Some other interesting things about the rise of radio. A new kind of star was born. Previously, famous people were in books, they were in the Circus, they were athletes, you only read about in newspapers and books. Radio changed that, it created the Pop Star. A young Frank Sinatra, is the quintessential example, making his mission to go from singing in bars to getting gigs singing on the radio. Frank, seen the power of the radio early. Before him, no singer was really recognized like him. The music industry consists of people writing sheet music and sending it out across the nation for piano players and singers in each town to play the newest jam. Radio connected the song to one singer and made them stars.
Like creative young people today, video is bringing us stars as we’ve never seen before. The rise of the “influencer” is unlike anything we can point to in the past unless we look at stars born from embracing emerging technology.
Which brings me to my next and final point, or prophecy. Radio is still here. Newspapers are dying but the radio is still profitable. However, the rise of the podcast is threatening that fact. As guys like Joe Rogan sign enormous deals with companies like Spotify, you have to wonder if people will eventually opt to listen to podcasts and playlist via Bluetooth, on the way to work, as opposed to local radio. It is already happening, but how far is it going to go? Will it render radio obsolete?

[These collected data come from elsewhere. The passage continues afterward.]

[r2SCAN+rVV10] amorphous ITZO (In:Sn:Zn = 35:34:31) (remark: a learned potential made the glass): density = 6.473 g cm⁻³, elastic modulus = 110.707 GPa, cation coordination number (mean) = 5.326, mean bond distance = 2.084 Å, E_form = -1.717 eV atom⁻¹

Compound	Symmetry	System	Method	Remark	Result	lab value
Co3Ni2	P4/mmm	+0.75% biaxial strain in the (110) plane	PBEsol+DMFT	-	highest long-lived on-site d-electron moment in the paramagnetic (PM) phase 1.057 μ_B; maximum equal-time d-shell moment 1.678 μ_B; quasiparticle mass enhancement 1/Z 2.424	-
LaAu4Cd3	P4/mmm	-	DFT (PBEsol)	-	density of states within about 0.2 eV of the Fermi energy 0.406 states/eV per atom	-
Rh$_6$Cu$_3$AlIn$_2$	C2/m	-	DFT (PBEsol)	-	compression modulus 199 GPa	-
Ti$_3$Nb$_3$Ge$_4$	Amm2	under biaxial strain of -1% in the (001) plane	DFT (PBEsol)	-	density of states within about 0.2 eV of the Fermi energy 0.403 states/eV per atom; strain energy per atom 3.283 meV atom⁻¹; average in-plane stress (tensile positive) -3.182 GPa	-
Cd$_6$S$_2$SeTe$_3$	Cm	under biaxial strain of -1% in the (001) plane	hybrid DFT (HSE06)	-	theoretical band-gap energy 1.24 eV	-
C$_{20}$H$_{14}$N$_2$O$_8$	P-1	at p = 8 GPa	rVV10	doubtful: the cell isn't fully relaxed	volume 7.7 A^3/atom	C20H14N2O8 (P-1) at ambient pressure: volume 9.84 Å³/atom (296 K, diffraction)
Cs2RbRhO6	Fm-3m	-	DFT (r2SCAN)	doubtful	mean NN distance 2.222 Å; average of the 6 shortest interatomic distances from the Rh site 1.853 Å	-
TaW$_3$S$_5$Te$_3$	P3m1	-	DFT (LDA)	-	theoretical band-gap energy 0.00 eV	-
Na2TiN2	P-3m1	on the lattice of Cu2TiN2	DFT (r2SCAN)	-	Poisson's ratio ν$_H$ in the Hill approximation 0.284; polycrystalline longitudinal elastic wave velocity v$_l$ 6.697 km s⁻¹; v$_t$ (polycrystal) 3.677 km s⁻¹; Debye temperature from elastic constants 564.3 K	-
ScFeGe	I4/mmm	ferromagnetic (001) planes stacked antiferromagnetically	PBEsol+SOC	-	magnetic moment per atom 0.00 μB/atom	-
Sr$_4$Zn$_3$Ga	Pmm2	-	PET-MAD-S 1.6 (machine-learned potential)	-	Hill shear modulus 13.02 GPa; VRH Young's modulus 33.83 GPa; Poisson's ratio ν$_H$ in the Hill approximation 0.299; polycrystalline longitudinal elastic wave velocity v$_l$ 3.320 km s⁻¹; v$_t$ (polycrystal) 1.779 km s⁻¹; Debye temperature from elastic constants 188.1 K	-
Au2Ag4Sn3	P-1	-	OFR2	doubtful: it includes the strain energy of another functional's geometry	formation energy from the elements -0.01 eV atom⁻¹	-
Sc$_4$RhAu$_2$Ga	R-3m	-	hybrid DFT (HSE06)	-	min. optical phonon freq. at Γ (imag. as negative) 39.21 cm^-1	-
Nb$_4$V$_2$Mo$_3$	P-3m1	under biaxial strain of +1% in the (0001) plane	DFT (r2SCAN)	doubtful	strain energy per atom 2.130 meV atom⁻¹	-
CoPt$_2$Pd	P4/mmm	lattice parameters set to CoPt$_2$Ni values	DFT (PBEsol)	-	density of states within about 0.2 eV of the Fermi energy 1.153 states/eV per atom; average Fermi velocity 3.741 10⁵ m/s; spin polarization near the Fermi level -10.53 %; largest atomic spin magnetic moment 1.814 μ_B; orbital moment m$_{orb}$ of the most strongly magnetic element 0.044 μ_B	-
anatase TiO2	I41/amd	+2.25% shear strain between [001] and [110]	vdW-DF-cx	-	average electron effective mass 0.55 m_e	unstrained TiO2 (anatase, I41/amd): electron mass 1 m_e (smallest effective mass, slightly oxygen-deficient)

DFT results

K2SnSTe2 [P3m1, no. 156] was studied in optB88-vdW, where its atomic volume equals 33 A^3/atom.

Within PET-OMAD-S (machine-learned potential), lead germanide (Pb2Ge3) [C2/m, no. 12] is found to have an atomic volume of 30 A^3/atom.

Within LDA, tungsten vanadium carbide (WV2C2) [R-3m, no. 166] is found to have an atomic volume of 10 A^3/atom.

cadmium zinc selenide (Cd3Zn4Se7) [R3m, no. 160] was studied in PET-OMat-S (machine-learned potential), where its atomic volume equals 26 A^3/atom.

Within PET-OMAD-S (machine-learned potential), Mg2Cd4SeSTe4 [C2, no. 5] is found to have an atomic volume of 28 A^3/atom.

CsScGeBr6 [P312] (at 4 GPa) was studied in r²SCAN, where its atomic volume equals 32 A^3/atom.

RbLi2OCl [P4/mmm, no. 123] was studied in MACE-MPA-0+D3(BJ) (machine-learned potential), where its atomic volume equals 20 A^3/atom.

Within PBEsol, K3H2F [P-3m1, no. 164] is found to have an atomic volume of 20 A^3/atom.

beryllium zinc telluride (BeZn3Te4) [P-43m, no. 215] was studied in SevenNet-l3i5 (machine-learned potential), where its atomic volume equals 28 A^3/atom.

rubidium tin antimonide (RbSnSb) [P3m1, no. 156] was studied in PBEsol+D3, where its atomic volume equals 37 A^3/atom.

Ag2AlGaS4 [I-4] was studied in SevenNet-l3i5 (machine-learned potential), where its atomic volume equals 22 A^3/atom.

GaAlAsSb [Pmm2] (at 1.5 GPa) was studied in r²SCAN, where its atomic volume equals 25 A^3/atom.

Within HSE06, the Ni-Ag-Zn compound Ni2AgZn [Fm-3m, no. 225] (at 16 GPa) is found to have an atomic volume of 12 A^3/atom.

ordered Sn0.4375Ge0.375Si0.1875 [Pm, no. 6] was studied in r²SCAN, where its atomic volume equals 27 A^3/atom.

Within PBEsol, WC-type molybdenum phosphide (+1.5% biaxial strain in the (0001) plane) is found to have an atomic volume of 14 A^3/atom. Measurements on unstrained MoP (P-6m2) find a volume of 14.35 Å³/atom (diffraction).

Within r2SCAN+D3(BJ)+SOC, CsNaLiTaS4 [I-4, no. 82] (at 2 GPa) is found to have an atomic volume of 25 A^3/atom.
DFT results

Q: What does HSE06@PBE give for a sheet of Ge2SiP3 [Cm] (2 layers)?
A: The theoretical lowest direct band-gap energy E_dir is 1.571 eV.

Task: estimate the HSE06@PBE result for a sheet of Sb2S3 [C2/m] (1 layer).
Answer: theoretical lowest direct band-gap energy E_dir 1.978 eV
As measured, bulk Sb2S3 (Pnma) has a smallest direct gap of 1.72 eV (single crystal, direct, optical absorption).

Q: What does DFT-r2SCAN give for the (11-20) surface of CuPt-ordered Ga2PAs [R3m] (5.9 Å film)?
A: The theoretical lowest direct band-gap energy E_dir is 0.760 eV.
When GaP0.5As0.5 (alloy, F-43m) is measured, the smallest direct gap is 2.04 eV (polycrystal, 1e+17 carriers per cm³, 300 K, electroreflectance).

Q: What does DFT-HSE06 give for the (101) surface of HfO2 [P42/nmc] (11.9 Å film)?
A: The theoretical lowest direct band-gap energy E_dir is 5.950 eV.
In experiments on bulk HfO2 (phase not stated), the smallest direct gap is 5.9 eV.

Q: What does r2SCAN+D3(BJ) give for the (010) surface of β-Ga2Se3 [Cc] (18.0 Å film)?
A: The theoretical lowest direct band-gap energy E_dir is 1.591 eV.
As measured, bulk Ga2Se3 (β, Cc) has a band gap of 1.98 eV (300 K, electrical).

Task: estimate the HSE06@PBE result for ordered Hg0.5Zn0.5S [R3m, No. 160].
Answer: theoretical lowest direct band-gap energy E_dir 1.344 eV

Task: estimate the DFT-HSE06 result for an isolated sheet of BiSbTe3 [R3m, No. 160] (2-layer).
Answer: theoretical lowest direct band-gap energy E_dir 0.733 eV

Task: estimate the DFT-HSE06 result for the (110) facet of HgTe [F-43m, No. 216] (thickness t = 11.8 Å).
Answer: theoretical lowest direct band-gap energy E_dir 0.902 eV
Measurements on bulk HgTe (F-43m) find a band gap of 0.0 eV (300 K).

Q: What does PBE0@PBE give for an isolated sheet of 2H β-GaSe (3-layer)?
A: The theoretical lowest direct band-gap energy E_dir is 2.673 eV.
In the lab, bulk GaSe (P63/mmc) shows a smallest direct gap of 1.97 eV (powder, diffuse reflectance).

Q: What does DFT-PBE give for the (110) facet of cubic BN (thickness t = 5.1 Å)?
A: The theoretical lowest direct band-gap energy E_dir is 3.341 eV.
Experimentally, BN (hexagonal layered, P63/mmc) has a smallest direct gap of 6.36 eV (film, 300 K, photocurrent excitation spectroscopy).

Q: What does DFT-PBE give for the (100) facet of Ga2AlPAs2 [I-4m2, No. 119] (thickness t = 5.9 Å)?
A: The theoretical lowest direct band-gap energy E_dir is 0.684 eV.

Q: What does DFT-PBEsol give for the (110) facet of fluorite-type BaCl2 (thickness t = 15.5 Å)?
A: The theoretical lowest direct band-gap energy E_dir is 4.755 eV.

My thoughts are this… It doesn’t have too. If radio stations aren’t stubborn like newspapers were in their opposition to creating engaging internet content, the radio stations can leverage their current influence to remain a valuable asset to the modern world. Radio Stations should be breeding “local influencers.” Guys and girls who embrace the influencer way of doing things, making local people choose to hear them in the morning instead of people like Joe Rogan.
I know this is a long thought. If only I taught a media class somewhere to have these awesome conversations with students and like-minded people. This is our culture I’m talking about though. Past, present, and future. If you don’t think that’s interesting, check your pulse.